• Problem to solve: From the data below, copy exactly the lines that lie between the one holding "Si 2.773 5.509 12.883" and the one holding "Si 0.05 2.73 7.441", including both, and nothing more.

Collected data entries
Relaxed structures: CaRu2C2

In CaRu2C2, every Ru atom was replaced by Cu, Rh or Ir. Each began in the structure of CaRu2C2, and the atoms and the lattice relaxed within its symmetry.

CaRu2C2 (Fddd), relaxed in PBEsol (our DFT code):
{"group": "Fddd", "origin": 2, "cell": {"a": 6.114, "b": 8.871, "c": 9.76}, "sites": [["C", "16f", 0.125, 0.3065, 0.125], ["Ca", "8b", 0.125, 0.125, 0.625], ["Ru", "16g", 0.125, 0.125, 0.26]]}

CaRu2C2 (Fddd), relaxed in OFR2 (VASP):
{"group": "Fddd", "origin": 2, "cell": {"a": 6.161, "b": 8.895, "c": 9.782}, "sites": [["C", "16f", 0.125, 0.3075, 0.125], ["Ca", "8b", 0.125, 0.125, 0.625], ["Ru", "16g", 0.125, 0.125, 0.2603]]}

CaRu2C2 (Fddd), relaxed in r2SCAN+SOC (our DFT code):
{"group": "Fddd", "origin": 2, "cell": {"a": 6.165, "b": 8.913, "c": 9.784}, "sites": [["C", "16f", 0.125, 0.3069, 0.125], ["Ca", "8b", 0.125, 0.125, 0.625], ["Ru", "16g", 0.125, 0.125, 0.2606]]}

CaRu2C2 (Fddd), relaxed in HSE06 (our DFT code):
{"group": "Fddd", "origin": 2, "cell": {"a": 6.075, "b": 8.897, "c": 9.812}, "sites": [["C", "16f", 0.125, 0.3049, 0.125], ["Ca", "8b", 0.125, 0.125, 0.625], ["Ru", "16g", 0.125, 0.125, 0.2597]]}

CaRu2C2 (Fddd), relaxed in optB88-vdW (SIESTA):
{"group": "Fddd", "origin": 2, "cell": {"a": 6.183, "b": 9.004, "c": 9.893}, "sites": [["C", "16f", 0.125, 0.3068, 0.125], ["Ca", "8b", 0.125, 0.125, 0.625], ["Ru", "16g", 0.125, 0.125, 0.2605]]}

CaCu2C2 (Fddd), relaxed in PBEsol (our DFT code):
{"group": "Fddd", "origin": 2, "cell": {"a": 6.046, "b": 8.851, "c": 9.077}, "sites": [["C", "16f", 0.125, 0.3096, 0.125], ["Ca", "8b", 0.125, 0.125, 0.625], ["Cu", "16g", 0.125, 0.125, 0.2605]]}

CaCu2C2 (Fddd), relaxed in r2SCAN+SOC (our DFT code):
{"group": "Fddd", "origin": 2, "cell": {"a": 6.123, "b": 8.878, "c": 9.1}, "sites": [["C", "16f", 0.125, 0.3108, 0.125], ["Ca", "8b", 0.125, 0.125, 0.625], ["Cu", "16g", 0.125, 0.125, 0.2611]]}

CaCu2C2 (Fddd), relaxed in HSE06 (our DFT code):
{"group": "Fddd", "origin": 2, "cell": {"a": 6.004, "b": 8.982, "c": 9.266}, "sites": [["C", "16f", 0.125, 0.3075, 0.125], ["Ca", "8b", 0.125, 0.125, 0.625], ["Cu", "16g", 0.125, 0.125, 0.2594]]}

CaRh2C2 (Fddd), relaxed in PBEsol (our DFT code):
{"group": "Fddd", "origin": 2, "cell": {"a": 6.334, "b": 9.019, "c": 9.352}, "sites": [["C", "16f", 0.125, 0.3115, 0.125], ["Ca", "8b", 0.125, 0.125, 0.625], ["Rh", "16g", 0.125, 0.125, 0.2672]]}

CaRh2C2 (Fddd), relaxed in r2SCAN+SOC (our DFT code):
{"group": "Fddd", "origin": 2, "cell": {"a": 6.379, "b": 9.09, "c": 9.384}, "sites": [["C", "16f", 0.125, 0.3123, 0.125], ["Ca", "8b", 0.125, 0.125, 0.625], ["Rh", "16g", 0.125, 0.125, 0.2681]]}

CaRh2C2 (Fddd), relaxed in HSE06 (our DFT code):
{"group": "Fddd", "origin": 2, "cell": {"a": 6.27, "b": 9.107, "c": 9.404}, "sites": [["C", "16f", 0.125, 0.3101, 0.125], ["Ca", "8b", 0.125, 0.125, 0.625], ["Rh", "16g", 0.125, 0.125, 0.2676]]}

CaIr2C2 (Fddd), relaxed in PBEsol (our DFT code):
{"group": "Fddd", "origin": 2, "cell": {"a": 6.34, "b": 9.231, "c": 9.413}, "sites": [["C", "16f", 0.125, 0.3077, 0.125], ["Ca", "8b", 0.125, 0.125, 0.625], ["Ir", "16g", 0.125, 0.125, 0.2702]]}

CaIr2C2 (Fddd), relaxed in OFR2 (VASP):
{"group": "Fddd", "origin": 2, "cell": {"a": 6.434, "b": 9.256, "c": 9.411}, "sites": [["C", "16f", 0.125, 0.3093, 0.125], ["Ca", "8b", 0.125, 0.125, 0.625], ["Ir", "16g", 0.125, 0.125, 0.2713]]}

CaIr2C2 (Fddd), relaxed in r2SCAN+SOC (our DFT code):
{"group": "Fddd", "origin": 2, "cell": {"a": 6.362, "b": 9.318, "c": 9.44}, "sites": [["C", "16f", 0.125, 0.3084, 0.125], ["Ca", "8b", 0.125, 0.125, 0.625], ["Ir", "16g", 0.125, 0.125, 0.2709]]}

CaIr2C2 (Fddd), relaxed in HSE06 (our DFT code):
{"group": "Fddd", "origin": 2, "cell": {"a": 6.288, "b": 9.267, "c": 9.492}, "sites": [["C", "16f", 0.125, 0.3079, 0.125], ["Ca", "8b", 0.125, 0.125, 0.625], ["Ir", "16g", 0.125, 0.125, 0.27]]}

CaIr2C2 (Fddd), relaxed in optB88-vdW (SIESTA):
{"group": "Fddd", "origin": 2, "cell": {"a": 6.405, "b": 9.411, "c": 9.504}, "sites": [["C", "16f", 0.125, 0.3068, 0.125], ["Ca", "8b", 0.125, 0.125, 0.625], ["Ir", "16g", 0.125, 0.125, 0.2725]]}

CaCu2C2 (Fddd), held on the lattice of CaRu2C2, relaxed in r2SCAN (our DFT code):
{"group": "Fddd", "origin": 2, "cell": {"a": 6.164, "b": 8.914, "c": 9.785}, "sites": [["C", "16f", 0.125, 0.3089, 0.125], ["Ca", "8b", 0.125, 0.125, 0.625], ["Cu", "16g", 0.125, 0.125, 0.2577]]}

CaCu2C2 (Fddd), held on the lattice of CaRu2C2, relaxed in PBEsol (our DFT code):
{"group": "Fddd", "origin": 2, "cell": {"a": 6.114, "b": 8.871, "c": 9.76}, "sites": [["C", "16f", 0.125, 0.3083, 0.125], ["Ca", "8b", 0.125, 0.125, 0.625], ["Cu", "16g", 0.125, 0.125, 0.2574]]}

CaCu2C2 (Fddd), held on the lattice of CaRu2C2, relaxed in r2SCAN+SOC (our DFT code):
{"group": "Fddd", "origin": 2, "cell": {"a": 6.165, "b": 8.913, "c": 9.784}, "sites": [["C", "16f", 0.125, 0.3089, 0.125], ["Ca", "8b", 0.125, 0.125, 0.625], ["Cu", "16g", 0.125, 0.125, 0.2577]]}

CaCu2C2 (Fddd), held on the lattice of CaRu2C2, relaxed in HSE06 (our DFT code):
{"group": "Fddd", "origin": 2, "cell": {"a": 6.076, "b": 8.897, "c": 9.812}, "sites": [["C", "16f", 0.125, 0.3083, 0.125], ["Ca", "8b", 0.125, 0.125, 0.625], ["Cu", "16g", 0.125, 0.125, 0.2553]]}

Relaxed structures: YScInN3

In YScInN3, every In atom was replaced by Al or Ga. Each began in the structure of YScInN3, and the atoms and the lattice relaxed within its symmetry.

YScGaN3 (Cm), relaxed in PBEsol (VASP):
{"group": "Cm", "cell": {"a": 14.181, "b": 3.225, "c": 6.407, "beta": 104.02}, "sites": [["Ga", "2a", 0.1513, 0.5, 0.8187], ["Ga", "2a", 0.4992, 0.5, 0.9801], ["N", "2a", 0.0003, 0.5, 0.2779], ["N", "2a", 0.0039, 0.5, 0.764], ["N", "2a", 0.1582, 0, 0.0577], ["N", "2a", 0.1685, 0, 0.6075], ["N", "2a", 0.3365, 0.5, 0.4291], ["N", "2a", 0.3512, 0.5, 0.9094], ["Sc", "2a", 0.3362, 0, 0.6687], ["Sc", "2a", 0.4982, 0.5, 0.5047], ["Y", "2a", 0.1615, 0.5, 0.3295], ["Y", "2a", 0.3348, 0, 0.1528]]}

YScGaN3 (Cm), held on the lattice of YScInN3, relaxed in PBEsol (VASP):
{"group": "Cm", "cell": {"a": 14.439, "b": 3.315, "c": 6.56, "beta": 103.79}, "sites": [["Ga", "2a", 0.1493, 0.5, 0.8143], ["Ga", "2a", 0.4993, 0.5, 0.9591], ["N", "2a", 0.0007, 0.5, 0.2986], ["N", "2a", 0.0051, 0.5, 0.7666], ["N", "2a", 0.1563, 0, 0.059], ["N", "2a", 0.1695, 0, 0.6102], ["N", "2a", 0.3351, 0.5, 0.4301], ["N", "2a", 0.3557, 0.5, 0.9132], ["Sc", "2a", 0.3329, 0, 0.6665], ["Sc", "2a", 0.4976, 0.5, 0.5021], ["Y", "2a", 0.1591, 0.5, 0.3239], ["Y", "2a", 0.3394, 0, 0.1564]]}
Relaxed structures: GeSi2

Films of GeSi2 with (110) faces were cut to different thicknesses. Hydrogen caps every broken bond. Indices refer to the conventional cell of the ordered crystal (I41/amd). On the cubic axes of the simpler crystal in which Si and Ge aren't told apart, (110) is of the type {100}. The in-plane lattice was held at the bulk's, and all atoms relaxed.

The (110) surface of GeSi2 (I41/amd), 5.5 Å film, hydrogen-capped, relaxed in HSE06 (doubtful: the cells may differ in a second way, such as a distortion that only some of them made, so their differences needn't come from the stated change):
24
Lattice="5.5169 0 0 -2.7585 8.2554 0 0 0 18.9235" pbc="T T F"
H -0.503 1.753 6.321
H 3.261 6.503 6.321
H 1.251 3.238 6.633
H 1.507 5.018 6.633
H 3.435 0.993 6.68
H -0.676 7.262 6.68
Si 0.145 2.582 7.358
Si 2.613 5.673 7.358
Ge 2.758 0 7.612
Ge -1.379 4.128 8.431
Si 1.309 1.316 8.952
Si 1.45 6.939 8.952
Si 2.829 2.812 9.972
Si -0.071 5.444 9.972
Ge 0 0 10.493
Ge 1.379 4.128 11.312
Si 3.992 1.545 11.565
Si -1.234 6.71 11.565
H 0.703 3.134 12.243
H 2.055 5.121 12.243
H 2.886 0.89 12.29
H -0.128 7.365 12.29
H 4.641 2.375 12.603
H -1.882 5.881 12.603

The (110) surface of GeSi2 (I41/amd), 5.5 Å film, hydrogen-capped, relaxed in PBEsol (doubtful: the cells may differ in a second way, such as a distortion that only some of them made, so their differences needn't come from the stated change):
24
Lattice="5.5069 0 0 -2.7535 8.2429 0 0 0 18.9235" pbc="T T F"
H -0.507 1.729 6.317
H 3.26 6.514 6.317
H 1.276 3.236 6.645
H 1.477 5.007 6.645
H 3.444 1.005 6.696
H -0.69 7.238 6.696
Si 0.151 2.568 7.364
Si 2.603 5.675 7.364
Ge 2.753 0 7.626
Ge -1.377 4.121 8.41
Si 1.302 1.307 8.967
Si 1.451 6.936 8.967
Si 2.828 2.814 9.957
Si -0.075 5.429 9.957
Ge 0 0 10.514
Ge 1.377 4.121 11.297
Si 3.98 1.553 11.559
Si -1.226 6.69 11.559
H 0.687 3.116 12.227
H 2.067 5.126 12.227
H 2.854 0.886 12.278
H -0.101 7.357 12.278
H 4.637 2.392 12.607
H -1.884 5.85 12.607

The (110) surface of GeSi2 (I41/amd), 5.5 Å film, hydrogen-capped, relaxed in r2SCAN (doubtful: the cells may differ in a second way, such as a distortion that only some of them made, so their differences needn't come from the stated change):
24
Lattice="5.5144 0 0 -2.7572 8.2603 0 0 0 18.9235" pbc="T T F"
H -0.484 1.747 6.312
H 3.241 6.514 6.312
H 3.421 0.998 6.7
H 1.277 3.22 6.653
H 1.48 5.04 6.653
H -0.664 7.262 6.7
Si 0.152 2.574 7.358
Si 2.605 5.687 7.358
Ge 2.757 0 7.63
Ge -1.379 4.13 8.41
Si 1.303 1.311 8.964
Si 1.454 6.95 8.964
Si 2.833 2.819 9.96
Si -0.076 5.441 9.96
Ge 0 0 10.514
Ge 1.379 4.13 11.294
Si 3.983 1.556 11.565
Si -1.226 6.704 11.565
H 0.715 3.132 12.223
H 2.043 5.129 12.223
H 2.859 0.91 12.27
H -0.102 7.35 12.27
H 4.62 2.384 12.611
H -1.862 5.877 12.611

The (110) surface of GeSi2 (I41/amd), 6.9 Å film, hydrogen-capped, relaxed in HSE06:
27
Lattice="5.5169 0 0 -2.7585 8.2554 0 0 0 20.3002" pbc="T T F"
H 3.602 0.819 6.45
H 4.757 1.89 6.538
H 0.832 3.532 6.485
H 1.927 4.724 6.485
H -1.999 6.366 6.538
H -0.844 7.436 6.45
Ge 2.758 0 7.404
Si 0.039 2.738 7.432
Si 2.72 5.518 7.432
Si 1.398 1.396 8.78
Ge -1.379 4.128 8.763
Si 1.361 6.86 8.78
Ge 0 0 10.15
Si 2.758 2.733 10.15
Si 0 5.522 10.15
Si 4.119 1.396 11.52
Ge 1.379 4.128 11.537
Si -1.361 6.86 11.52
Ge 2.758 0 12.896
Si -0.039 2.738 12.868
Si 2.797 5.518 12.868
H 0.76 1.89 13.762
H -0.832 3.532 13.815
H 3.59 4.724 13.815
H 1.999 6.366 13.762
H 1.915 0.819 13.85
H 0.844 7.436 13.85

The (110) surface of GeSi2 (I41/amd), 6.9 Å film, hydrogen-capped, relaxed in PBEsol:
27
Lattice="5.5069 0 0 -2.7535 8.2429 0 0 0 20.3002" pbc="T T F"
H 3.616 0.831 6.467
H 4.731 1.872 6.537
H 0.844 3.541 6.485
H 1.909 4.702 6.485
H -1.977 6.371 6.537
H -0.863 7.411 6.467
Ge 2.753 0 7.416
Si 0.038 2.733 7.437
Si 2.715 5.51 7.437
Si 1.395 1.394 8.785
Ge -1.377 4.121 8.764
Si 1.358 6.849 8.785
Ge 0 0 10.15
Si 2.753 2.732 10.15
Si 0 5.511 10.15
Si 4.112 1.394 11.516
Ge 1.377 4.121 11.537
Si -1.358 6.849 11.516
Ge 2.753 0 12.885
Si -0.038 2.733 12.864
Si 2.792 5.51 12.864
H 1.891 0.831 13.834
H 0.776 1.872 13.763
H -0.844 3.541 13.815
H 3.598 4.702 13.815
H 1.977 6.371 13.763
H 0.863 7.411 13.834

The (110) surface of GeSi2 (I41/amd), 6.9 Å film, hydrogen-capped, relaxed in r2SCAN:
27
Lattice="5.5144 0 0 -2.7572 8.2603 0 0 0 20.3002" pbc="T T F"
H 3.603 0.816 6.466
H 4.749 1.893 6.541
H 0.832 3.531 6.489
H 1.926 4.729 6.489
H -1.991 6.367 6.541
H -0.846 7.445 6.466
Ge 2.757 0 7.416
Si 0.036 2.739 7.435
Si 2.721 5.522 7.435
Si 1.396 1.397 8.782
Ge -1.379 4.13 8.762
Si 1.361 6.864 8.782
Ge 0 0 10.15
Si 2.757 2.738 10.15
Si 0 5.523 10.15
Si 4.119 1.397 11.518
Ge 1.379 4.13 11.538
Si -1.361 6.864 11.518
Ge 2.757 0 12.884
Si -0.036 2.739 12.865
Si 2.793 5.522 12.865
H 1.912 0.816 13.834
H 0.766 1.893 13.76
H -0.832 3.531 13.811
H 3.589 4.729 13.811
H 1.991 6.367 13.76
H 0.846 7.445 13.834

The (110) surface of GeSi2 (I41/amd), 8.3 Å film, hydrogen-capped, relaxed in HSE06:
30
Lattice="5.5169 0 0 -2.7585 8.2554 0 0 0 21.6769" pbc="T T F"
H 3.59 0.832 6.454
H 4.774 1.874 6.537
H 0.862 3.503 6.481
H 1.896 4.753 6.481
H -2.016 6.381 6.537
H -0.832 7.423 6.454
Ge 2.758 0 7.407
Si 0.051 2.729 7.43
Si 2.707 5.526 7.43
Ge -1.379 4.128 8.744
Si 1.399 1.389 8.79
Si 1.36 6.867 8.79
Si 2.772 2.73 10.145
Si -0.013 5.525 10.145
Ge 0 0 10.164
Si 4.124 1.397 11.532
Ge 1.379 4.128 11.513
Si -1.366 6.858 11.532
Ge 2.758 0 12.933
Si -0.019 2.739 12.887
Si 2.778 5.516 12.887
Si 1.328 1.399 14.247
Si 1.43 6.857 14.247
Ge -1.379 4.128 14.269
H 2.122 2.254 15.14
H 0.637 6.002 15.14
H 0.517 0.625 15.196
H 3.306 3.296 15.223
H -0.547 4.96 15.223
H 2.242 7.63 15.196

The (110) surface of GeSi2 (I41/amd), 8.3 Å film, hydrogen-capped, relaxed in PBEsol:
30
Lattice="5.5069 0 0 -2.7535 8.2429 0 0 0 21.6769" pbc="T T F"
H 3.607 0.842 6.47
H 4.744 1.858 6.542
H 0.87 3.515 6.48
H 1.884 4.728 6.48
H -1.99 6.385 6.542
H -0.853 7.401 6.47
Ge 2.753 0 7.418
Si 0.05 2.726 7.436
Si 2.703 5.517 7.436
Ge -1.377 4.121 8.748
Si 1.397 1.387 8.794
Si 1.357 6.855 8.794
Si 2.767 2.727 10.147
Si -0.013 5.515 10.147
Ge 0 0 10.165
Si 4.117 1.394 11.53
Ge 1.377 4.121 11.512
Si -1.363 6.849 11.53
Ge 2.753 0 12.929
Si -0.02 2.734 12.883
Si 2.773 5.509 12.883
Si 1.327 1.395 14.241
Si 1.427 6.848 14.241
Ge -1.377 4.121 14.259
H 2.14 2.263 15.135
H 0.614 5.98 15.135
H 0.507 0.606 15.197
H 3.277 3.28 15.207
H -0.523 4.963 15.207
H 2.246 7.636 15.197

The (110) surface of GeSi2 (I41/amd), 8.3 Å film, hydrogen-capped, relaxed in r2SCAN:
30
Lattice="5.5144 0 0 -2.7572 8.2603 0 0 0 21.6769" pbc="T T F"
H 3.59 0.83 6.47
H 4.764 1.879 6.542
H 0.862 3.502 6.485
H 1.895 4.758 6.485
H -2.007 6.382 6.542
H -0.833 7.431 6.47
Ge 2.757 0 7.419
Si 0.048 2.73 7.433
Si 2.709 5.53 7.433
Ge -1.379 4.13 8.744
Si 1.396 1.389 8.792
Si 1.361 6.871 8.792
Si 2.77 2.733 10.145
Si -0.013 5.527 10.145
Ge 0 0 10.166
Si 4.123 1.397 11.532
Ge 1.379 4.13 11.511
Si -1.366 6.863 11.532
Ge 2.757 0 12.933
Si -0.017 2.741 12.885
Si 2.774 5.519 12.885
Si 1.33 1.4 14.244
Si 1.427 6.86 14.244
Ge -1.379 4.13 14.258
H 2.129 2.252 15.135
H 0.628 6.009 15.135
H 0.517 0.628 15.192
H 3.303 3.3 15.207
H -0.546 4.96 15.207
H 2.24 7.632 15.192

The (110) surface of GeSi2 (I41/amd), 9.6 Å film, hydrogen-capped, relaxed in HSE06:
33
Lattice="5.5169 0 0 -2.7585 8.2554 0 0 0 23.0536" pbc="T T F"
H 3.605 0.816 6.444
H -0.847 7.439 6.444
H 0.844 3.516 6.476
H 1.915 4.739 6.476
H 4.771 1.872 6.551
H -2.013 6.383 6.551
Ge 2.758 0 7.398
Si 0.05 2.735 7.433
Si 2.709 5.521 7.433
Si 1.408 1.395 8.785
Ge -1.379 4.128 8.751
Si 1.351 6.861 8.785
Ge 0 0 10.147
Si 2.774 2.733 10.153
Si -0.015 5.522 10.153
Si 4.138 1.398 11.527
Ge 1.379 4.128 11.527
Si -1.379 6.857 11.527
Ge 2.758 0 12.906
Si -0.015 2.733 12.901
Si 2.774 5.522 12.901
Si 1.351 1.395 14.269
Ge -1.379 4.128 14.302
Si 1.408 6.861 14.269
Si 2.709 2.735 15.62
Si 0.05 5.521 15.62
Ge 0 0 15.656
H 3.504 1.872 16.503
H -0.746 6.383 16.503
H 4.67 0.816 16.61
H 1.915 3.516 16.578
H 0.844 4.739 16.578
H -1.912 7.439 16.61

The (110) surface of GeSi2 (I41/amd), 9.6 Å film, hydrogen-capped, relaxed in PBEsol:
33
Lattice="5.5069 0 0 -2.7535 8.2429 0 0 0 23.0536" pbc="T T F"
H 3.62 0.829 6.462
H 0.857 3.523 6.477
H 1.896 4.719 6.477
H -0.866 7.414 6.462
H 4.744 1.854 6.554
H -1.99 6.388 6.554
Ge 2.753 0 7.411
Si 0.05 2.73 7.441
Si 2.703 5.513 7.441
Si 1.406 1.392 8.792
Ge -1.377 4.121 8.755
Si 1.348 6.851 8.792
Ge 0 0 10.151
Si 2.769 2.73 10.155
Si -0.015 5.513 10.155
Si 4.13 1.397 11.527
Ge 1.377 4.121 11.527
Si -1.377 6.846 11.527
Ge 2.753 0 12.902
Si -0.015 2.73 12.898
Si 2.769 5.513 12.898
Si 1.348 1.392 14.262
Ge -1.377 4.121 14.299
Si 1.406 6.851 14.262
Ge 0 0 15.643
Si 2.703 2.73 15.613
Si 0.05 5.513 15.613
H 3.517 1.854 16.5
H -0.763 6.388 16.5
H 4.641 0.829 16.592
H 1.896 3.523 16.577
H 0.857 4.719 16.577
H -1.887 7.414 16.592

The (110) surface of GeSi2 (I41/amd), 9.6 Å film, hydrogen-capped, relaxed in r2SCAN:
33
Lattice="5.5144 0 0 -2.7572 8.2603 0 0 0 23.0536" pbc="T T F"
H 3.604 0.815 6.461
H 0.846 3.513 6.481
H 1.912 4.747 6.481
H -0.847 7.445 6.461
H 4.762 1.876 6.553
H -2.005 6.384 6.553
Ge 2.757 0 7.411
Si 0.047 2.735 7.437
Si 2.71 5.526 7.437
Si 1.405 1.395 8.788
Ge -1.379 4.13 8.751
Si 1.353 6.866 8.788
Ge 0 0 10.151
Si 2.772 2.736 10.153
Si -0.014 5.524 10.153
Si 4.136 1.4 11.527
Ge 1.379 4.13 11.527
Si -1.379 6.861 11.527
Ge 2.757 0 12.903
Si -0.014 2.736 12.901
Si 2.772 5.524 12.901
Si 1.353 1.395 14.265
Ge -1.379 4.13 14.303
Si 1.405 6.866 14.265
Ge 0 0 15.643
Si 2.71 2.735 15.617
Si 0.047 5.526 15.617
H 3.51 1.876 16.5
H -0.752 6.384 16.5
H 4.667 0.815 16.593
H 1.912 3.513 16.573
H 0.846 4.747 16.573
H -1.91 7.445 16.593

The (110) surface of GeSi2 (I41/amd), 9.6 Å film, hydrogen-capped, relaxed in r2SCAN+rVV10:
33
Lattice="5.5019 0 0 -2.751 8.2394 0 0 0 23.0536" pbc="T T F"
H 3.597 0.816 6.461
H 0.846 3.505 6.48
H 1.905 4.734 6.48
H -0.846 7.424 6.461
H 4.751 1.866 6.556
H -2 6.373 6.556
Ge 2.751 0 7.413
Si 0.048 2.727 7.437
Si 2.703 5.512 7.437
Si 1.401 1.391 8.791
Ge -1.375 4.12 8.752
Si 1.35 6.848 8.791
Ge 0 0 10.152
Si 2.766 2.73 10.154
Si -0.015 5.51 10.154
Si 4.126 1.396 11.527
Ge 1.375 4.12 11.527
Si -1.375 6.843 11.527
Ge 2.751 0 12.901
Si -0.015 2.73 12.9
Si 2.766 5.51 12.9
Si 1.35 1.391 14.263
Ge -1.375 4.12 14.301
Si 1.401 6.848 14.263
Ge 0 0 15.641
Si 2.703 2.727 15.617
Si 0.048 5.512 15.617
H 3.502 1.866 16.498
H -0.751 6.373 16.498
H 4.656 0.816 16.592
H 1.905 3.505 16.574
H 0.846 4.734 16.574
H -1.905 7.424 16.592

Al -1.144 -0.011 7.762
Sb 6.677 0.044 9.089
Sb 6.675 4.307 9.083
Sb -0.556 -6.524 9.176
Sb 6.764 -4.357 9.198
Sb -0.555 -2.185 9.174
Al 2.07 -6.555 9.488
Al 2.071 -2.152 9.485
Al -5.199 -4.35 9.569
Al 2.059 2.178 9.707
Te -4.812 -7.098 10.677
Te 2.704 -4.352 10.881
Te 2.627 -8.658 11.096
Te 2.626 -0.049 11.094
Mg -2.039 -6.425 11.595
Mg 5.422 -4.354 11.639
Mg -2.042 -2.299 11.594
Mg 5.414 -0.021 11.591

• Task response:
Si 2.773 5.509 12.883
Si 1.327 1.395 14.241
Si 1.427 6.848 14.241
Ge -1.377 4.121 14.259
H 2.14 2.263 15.135
H 0.614 5.98 15.135
H 0.507 0.606 15.197
H 3.277 3.28 15.207
H -0.523 4.963 15.207
H 2.246 7.636 15.197

The (110) surface of GeSi2 (I41/amd), 8.3 Å film, hydrogen-capped, relaxed in r2SCAN:
30
Lattice="5.5144 0 0 -2.7572 8.2603 0 0 0 21.6769" pbc="T T F"
H 3.59 0.83 6.47
H 4.764 1.879 6.542
H 0.862 3.502 6.485
H 1.895 4.758 6.485
H -2.007 6.382 6.542
H -0.833 7.431 6.47
Ge 2.757 0 7.419
Si 0.048 2.73 7.433
Si 2.709 5.53 7.433
Ge -1.379 4.13 8.744
Si 1.396 1.389 8.792
Si 1.361 6.871 8.792
Si 2.77 2.733 10.145
Si -0.013 5.527 10.145
Ge 0 0 10.166
Si 4.123 1.397 11.532
Ge 1.379 4.13 11.511
Si -1.366 6.863 11.532
Ge 2.757 0 12.933
Si -0.017 2.741 12.885
Si 2.774 5.519 12.885
Si 1.33 1.4 14.244
Si 1.427 6.86 14.244
Ge -1.379 4.13 14.258
H 2.129 2.252 15.135
H 0.628 6.009 15.135
H 0.517 0.628 15.192
H 3.303 3.3 15.207
H -0.546 4.96 15.207
H 2.24 7.632 15.192

The (110) surface of GeSi2 (I41/amd), 9.6 Å film, hydrogen-capped, relaxed in HSE06:
33
Lattice="5.5169 0 0 -2.7585 8.2554 0 0 0 23.0536" pbc="T T F"
H 3.605 0.816 6.444
H -0.847 7.439 6.444
H 0.844 3.516 6.476
H 1.915 4.739 6.476
H 4.771 1.872 6.551
H -2.013 6.383 6.551
Ge 2.758 0 7.398
Si 0.05 2.735 7.433
Si 2.709 5.521 7.433
Si 1.408 1.395 8.785
Ge -1.379 4.128 8.751
Si 1.351 6.861 8.785
Ge 0 0 10.147
Si 2.774 2.733 10.153
Si -0.015 5.522 10.153
Si 4.138 1.398 11.527
Ge 1.379 4.128 11.527
Si -1.379 6.857 11.527
Ge 2.758 0 12.906
Si -0.015 2.733 12.901
Si 2.774 5.522 12.901
Si 1.351 1.395 14.269
Ge -1.379 4.128 14.302
Si 1.408 6.861 14.269
Si 2.709 2.735 15.62
Si 0.05 5.521 15.62
Ge 0 0 15.656
H 3.504 1.872 16.503
H -0.746 6.383 16.503
H 4.67 0.816 16.61
H 1.915 3.516 16.578
H 0.844 4.739 16.578
H -1.912 7.439 16.61

The (110) surface of GeSi2 (I41/amd), 9.6 Å film, hydrogen-capped, relaxed in PBEsol:
33
Lattice="5.5069 0 0 -2.7535 8.2429 0 0 0 23.0536" pbc="T T F"
H 3.62 0.829 6.462
H 0.857 3.523 6.477
H 1.896 4.719 6.477
H -0.866 7.414 6.462
H 4.744 1.854 6.554
H -1.99 6.388 6.554
Ge 2.753 0 7.411
Si 0.05 2.73 7.441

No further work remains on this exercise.